Kirkuk, inhabited by Kurds, Arabs and Turkmens, has long been the center of dispute between Baghdad and Kurdistan. A referendum on the city’s fate, originally scheduled for 2007 and a key component of the Iraqi Constitution the Americans helped write, has never been held.

But in 2014, as the Islamic State’s fighters bore down on the city and Iraqi soldiers dropped their weapons and ran, the Kurds took the city, which they consider a spiritual homeland and whose vast oil wealth could sustain an independent state.

The governor of Kirkuk, Najmaldin Karim, dismisses the argument that the Kurds have too many problems – an economic crisis, political divisions, the uncertain status of Kirkuk and other disputed areas – to seek independence now.

“Did the U.S. have a constitution when it declared independence?” he said. “No. Before African countries declared independence did they have everything in order?”

At 67, Mr. Karim is among a generation of Kurdish leaders who have come up in the Kurdish nationalist movement and now see, at the end of their careers, a chance to fulfill a long-held dream of independence. As a child, he saved his allowance to send money to the pesh merga, the Kurdish fighters who were battling the Iraq government then led by the Baath Party, to buy shoes and shirts.

Analysts say Baghdad is open to talking about independence with the Kurds, as long as their state does not include Kirkuk.

“People in Baghdad are willing to negotiate on independence,” said Joost Hiltermann, program director for the Middle East and North Africa at the International Crisis Group, a conflict resolution organization. “But not with Kirkuk. That is an absolute red line for everyone in Baghdad who isn’t a Kurd.”

Mr. Hiltermann said he would not be surprised if the referendum was delayed for that reason.

Ceding Kirkuk to the Kurds is also anathema for the city’s Arabs and Turkmen.

The city’s Arab deputy mayor, Rakan Saeed al-Jibouri, ticks off a list of Arab grievances in Kirkuk, documented by Human Rights Watch: being forcibly displaced by Kurdish security forces, denied jobs and barred from buying land.

“For the Kurds to decide on their own the fate of the city is a mistake,” he said.

On the streets of Kirkuk, where Kurds, Arabs and Turkmens mingle in cafes and on street corners, talk of the referendum among them is taboo.

On a recent afternoon, Assam Hussein, a Turkmen taxi driver, was hanging out in the streets with his Kurdish friends.
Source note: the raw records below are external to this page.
At the r2SCAN level, La4Ga2Sn5 intermetallic [P2/m] shows a width of hyperbolic range of 0.00 eV and a mean interband ε2 from 800 to 2500 nm of 33.

At the r2SCAN level, AgGaSn intermetallic [Imm2] shows a width of hyperbolic range of 0.00 eV and a mean interband ε2 from 800 to 2500 nm of 53.

According to r2SCAN, LaMgNi2 intermetallic [P63/mmc] has a width of hyperbolic range of 0.00 eV and a mean interband ε2 from 800 to 2500 nm of 34.

At the r2SCAN level, Ti3Ir2Zn intermetallic [P-3m1] shows a width of hyperbolic range of 0.00 eV and a mean interband ε2 from 800 to 2500 nm of 39.

According to r2SCAN+rVV10, La3AsS2 [Immm] has a width of hyperbolic range of 0.00 eV and a mean interband ε2 from 800 to 2500 nm of 1.3.

According to r2SCAN, Ta6Nb5Ir [Immm] has a width of hyperbolic range of 0.00 eV and a mean interband ε2 from 800 to 2500 nm of 38.

According to r2SCAN, AgZn3Ga [Cmcm] has a width of hyperbolic range of 0.00 eV and a mean interband ε2 from 800 to 2500 nm of 48.

According to r2SCAN, Ti2RhSn intermetallic [P4/mmm] has a width of hyperbolic range of 0.00 eV and a mean interband ε2 from 800 to 2500 nm of 42.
Simulation summary

Compound & Symmetry & Case & Theory & Remark & Result \\
\hline
IGZO & P2/m, no. 10 & Ga_i, Ga and Zn ordered in rows, charge +3, atom: Ga with 5 O at 1.86 to 2.05 Å and 1 Zn at 2.61 Å, part of the defect & DFT (r2SCAN) & metastable, as the same atoms form a lower defect & QTAIM atomic charge of Ga in the ground state 1.92 e; Bader charge difference Δq of Ga (defective minus pristine crystal) -0.01 e \\
amorphous SiO2 with 4.1 OH per nm² & - & reaction O-H* + MoO2Cl2 → O-MoO2Cl* + HCl at a full inhibitor layer of pyridine (bound by pyridine → pyridine*; 2.1 per nm²), less one molecule per cell,, 1.45 nm² cell & HSE06-D3(BJ)//r²SCAN+rVV10 & not checked against measurements; one patch of a glass that a learned potential made; the slab has a lower form & transition-state energy referenced to the reactants at infinite separation -0.27 eV; E_a from the adsorbed state 0.89 eV; adsorbed-product state energy with respect to the isolated reactants -0.43 eV; energy of the separated products relative to the separated reactants -0.14 eV \\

But when asked about the referendum, he insisted on finding privacy to talk.

“I cannot talk in front of the Kurds,” said Mr. Hussein, who like most Turkmens does not want to live in a Kurdish state. “They are my brothers, but they will be upset. To be honest, we cannot talk about politics.”

At a nearby cafe, Kamaran Mohammed, a Kurd who works for the local intelligence agency, was jubilant about the referendum. Mr. Mohammed nodded toward his brother, who was sitting next to him, and said: “He spent most of his life in Abu Ghraib prison. That is what happens when Arabs rule.”

As for the referendum, he said: “You can imagine my feeling. I am free. I have power.”